Speaking of using Troll, being able to switch between characters on the fly is great and brings a sense of cooperation and collaboration, even when playing solo. Troll and Otto are contrasted greatly and it just makes sense: Otto is nimble and agile, and able to craft weaponry to defeat his foes, whereas Troll can heal and deal massive amounts of damage to enemies by using bellow abilities and just brute force to wipe out hordes of enemies. Troll’s attacks are a little frustrating – you’d expect him to be able to detect where enemies are, but oftentimes his ground slams will hit nothing and you’ll be left with egg on your face. Otto fares better overall, in combat. His agility and nimbleness grants him the ability to dodge roll and engaging enemies on the ground level is obviously more accurate and all-round nicer to use than Troll’s caveman-esque bashing. Otto does have a few finishing move animations which are nice the first few times they trigger, but eventually get a little tiresome.

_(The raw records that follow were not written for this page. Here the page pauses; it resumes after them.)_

| Compound | Symmetry | Case | Method | Result |
|---|---|---|---|---|
| MoZrN₂ | #187 | - | DFT-PBE | density of electronic states g(E) within roughly 0.2 eV on either side of the Fermi level 0.501 states/eV per atom |
| Mo₄S₃ | #166 | using the Mo₄Se₃ cell parameters | PBE+D3(BJ) | density of electronic states g(E) within roughly 0.2 eV on either side of the Fermi level 0.568 states/eV per atom |
| In₄CN₃ | #221 | - | DFT-PBEsol | density of electronic states g(E) within roughly 0.2 eV on either side of the Fermi level 0.326 states/eV per atom; arithmetic mean of the Voigt and Reuss shear moduli 93.90 GPa; Young's modulus E in the Hill approximation 237.4 GPa; elastic tensor component C11 273.1 GPa; elastic tensor component C12 114.9 GPa; elastic tensor component C44 105.3 GPa |
| L12 Pt₃Ga | #221 | +4.5% strain along [001], no Poisson relaxation | DFT-PBE | density of electronic states g(E) within roughly 0.2 eV on either side of the Fermi level 0.750 states/eV per atom; mean Fermi speed 3.216 10⁵ m/s; uniaxial tensile stress (negative in compression) 11.80 GPa |
| YP₂ | #191 | - | DFT-PBEsol | density of electronic states g(E) within roughly 0.2 eV on either side of the Fermi level 0.393 states/eV per atom; mean Fermi speed 9.210 10⁵ m/s |
| RuCoPtNi | #47 | using the FeCoPtNi cell parameters | DFT-PBEsol | density of electronic states g(E) within roughly 0.2 eV on either side of the Fermi level 1.519 states/eV per atom; mean Fermi speed 2.873 10⁵ m/s; spin polarization around the Fermi energy -11.17 %; highest spin magnetic moment among all atomic sites 1.313 μB |
| TiSiP2I2 | Pm | at 1 GPa | DFT (LDA) | density of electronic states g(E) within roughly 0.2 eV on either side of the Fermi level 0.317 states/eV per atom |
| CuGaSTe | Pm | - | DFT-PBEsol | density of electronic states g(E) within roughly 0.2 eV on either side of the Fermi level 0.688 states/eV per atom |
| Pt₂PdNiSi₄ | #6 | - | AM05 | density of electronic states g(E) within roughly 0.2 eV on either side of the Fermi level 0.282 states/eV per atom |
| Si₂CGe | #115 | - | DFT-PBE | density of electronic states g(E) within roughly 0.2 eV on either side of the Fermi level 0.078 states/eV per atom |
| PdNi3 | Cmmm | - | PW91 | density of electronic states g(E) within roughly 0.2 eV on either side of the Fermi level 1.569 states/eV per atom; mean Fermi speed 2.480 10⁵ m/s; spin polarization around the Fermi energy -78.79 %; highest spin magnetic moment among all atomic sites 0.758 μB |
| NbWSSe₃ | #156 | +3% (0001) biaxial strain, out-of-plane dimension fixed | DFT-PBE | density of electronic states g(E) within roughly 0.2 eV on either side of the Fermi level 0.507 states/eV per atom |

Computed values

formula  space group  case  experiment  method  volume [Å^3/atom]
B2 FeSi  -  (111) biaxial strain, ε = +2%  -  DFT-HSE06  10.2
M'-GdTaO4  -  (001) biaxial strain, ε = -2%  unstrained GdTaO4 (P2/c): volume = 12.61 Å³/atom (diffraction)  DFT-HSE06  12.3
YPt2NiB  P4/mmm  -  -  PET-OMat-S (machine-learned potential)  15.2
LaNi2As2  P-3m1  -  -  AM05  18.4
YCuIn3  Fmm2  -  -  HISS+SOC  22.5
Rb2CaPbO4  P2/m  -  -  optB88-vdW  17.3
Ti4Zn  I4/mmm  +1.2% biaxial strain in the (100) plane  -  DFT-r2SCAN  16.8
ordered Mg0.4Cd0.4Hg0.2Te  R3m  (0001) biaxial strain, ε = -1.2%  -  DFT-HSE06  34.2
β-Sn  I4_1/amd  -  volume = 27.05 Å³/atom (diffraction)  PET-OMat-S (machine-learned potential)  28.5
HfNiC  P-62m  -  -  DFT-r2SCAN  11.1
MgTl2SiTe4  I-42m  +3% uniaxial deformation along [100]  -  AM05  31.4
SrNi2As2  I4/mmm  -  -  SevenNet-0 (machine-learned potential)  18.0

{"compound": "tetragonal zinc metastannate (ZnSnO3)", "space_group": "I4/mcm, No. 140", "method": "GAM", "remark": "without LO-TO splitting", "maximum zone-center phonon frequency (no LO-TO splitting) [cm-1]": 850}
{"compound": "orthorhombic Cr5Si", "space_group": "Cmmm, No. 65", "method": "MN15-L", "near-Fermi-level density of states (DOS, window half-width ≈ 0.2 eV) [states/eV per atom]": 0.403}
{"compound": "tetragonal FePb4", "space_group": "P4/mcc, No. 124", "method": "HSE03", "remark": "doubtful", "V/N [A^3/atom]": 27.6}
{"compound": "Cu2PbAs2", "space_group": "I-42d", "method": "r²SCAN", "reflectance (589 nm) [%]": 48.89, "n(589 nm)": 2.426, "extinction coefficient k at 589 nm": 2.692, "n(193 nm)": 1.224, "extinction coefficient k at 193 nm": 2.090}
{"compound": "monoclinic ordered VPtS3Te0.5Se0.5", "space_group": "Cm, No. 8", "system": "in the Nb2Pt2S6TeSe lattice", "method": "r²SCAN", "total magnetic moment per atom [Bohr magnetons per atom]": 0.18}
{"compound": "Ni3CuAl3", "space_group": "R3m", "method": "EAM (force field)", "remark": "doubtful: it relaxed to a cell whose proportions differ from the given one's by over 8%", "B0 [GPa]": 68}
{"compound": "rhombohedral InSc2Al4N7", "space_group": "R3m, No. 160", "system": "(0001) biaxial strain, ε = +1%", "method": "r²SCAN", "electron effective mass [mₑ]": 0.40}
{"compound": "hexagonal La2PtSb2", "space_group": "P6_3/mmc, No. 194", "method": "r²SCAN", "ΔEf [eV/atom]": -1.42}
1. SnPtMg [P4₂/mmc, No. 131]: r2SCAN ρ 8.98 g cm⁻³, decomposition energy ΔEd (compound minus competing phases) -38 meV/atom, cohesive energy of the solid 4.28 eV/atom, total DOS at the Fermi energy 0.37 per eV per atom
2. Bi₂PbPo₄ [R3̄m, No. 166]: optB86b-vdW magnetic moment per atom 0.00 μB per atom
3. Os₂LaBaN₄ [P4/mmm, No. 123]: PBEsol E_form -0.69 eV/atom
4. BeLiH₃ [C2, No. 5]: r2SCAN E_form -0.27 eV/atom
5. Pt₂Mg₂B [P4/mbm, No. 127], wavelength: 633, thickness: 10: PBEsol C*ab 5, α_sol (flat surface) 41 %, visible light transmission (VLT) at 10 nm film thickness 41 %, width of the hyperbolic energy window 0.00 eV, 633 nm reflectivity contrast between light polarizations 42 points
6. RbCuBr2 [I4/mcm]: r2SCAN+rVV10 E_form -1.13 eV/atom
7. CoLi₂NaF₆ [P1, No. 1]: r2SCAN+U maximum local magnetic moment 3.12 μB, volume magnetization μ0M 0.00 T, ferromagnetic stabilization energy relative to the lowest competing magnetic order -1.5 meV per magnetic atom
8. Ga₃ScO₃N₂ [P6₃/mmc, No. 194], temperature: 300: PET-MAD, anharmonic (SCPH), on a structure that the potential relaxed and DFT didn't minimum static SCPH frequency in the supercell at 300 K with a machine-learning interatomic potential 53 cm⁻¹, lowest cell-doubling ω_static (SCPH, 300 K, MLIP) 121 cm⁻¹, anharmonicity measure σ^A at 300 K (SCPH, MLIP) 0.21, MLIP-based SCPH lattice vibrational free energy at 300 K 49.4 meV/atom, dynamical stabilization temperature (SCPH, machine-learned potential) 0.0 K
9. W₃Y₂Cs₂O₁₃ [C2/c, No. 15]: r2SCAN ρ 5.11 g cm⁻³, decomposition energy ΔEd (compound minus competing phases) 83 meV/atom, cohesive energy of the solid 6.25 eV/atom
10. LiK₃I₄ [R3m, No. 160]: r2SCAN, of the electrons alone, at long wavelengths birefringence magnitude 0.012, optical index n 1.659
11. palladous chloride [Pnnm, No. 58]: HSE06 computed minimum direct band gap 2.71 eV
12. thallium hydroxide [Pnma, No. 62]: vdW-DF-cx volume per atom 14.8 A^3/atom
13. HgCu₂O₄ [I4₁/a, No. 88]: r2SCAN E_form -0.56 eV/atom
14. MgNa₂SiO₄ [Pc, No. 7]: r2SCAN E_form -2.67 eV/atom
15. Al₂InLa₃H₁₈ [P3̄, No. 147]: r2SCANh computed band gap 3.28 eV
16. SrBaB₄C₄ [P4/m, No. 83]: r2SCAN volume per atom 12.7 A^3/atom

So, let’s talk a little about the game’s technical specs. Troll and I is plagued with bugs – hell, I couldn’t even play the game for a few days as the loading screen was stuck, and after the first cinematic it kept booting me out. It was as if the game was trolling me (sorry). The camera glitches out when manoeuvring with Troll and also, the game’s graphics are… bad. There’s no two ways about it. There is nothing here that warrants this game being on Xbox One. Think early Xbox 360 graphics and you’re not far off. Like – what happened? The game’s assets are largely rocks and grass, but they can’t even get that to a high standard.

Troll and I borrows many things from many games, and has mashed it all together to form a weird Frankenstein’s monster of a game. Don’t get me wrong – the premise is fantastic. When I saw the trailers I was instantly (as many were) reminded of The Last Guardian for PS4. However, the execution of the game falls way, way short of the mark. If you’re going to attempt to copy the parkour from games like Assassin’s Creed, make it better. If you’d like an upgradeable weapon system, make it at least worthwhile to the players.

Maximum Games have a solid premise throughout Troll and I, and the game can be made much better with patches, but ultimately Troll and I will be lost to the vast majority of players who are unwilling to see the game for its good points opposed to its potential.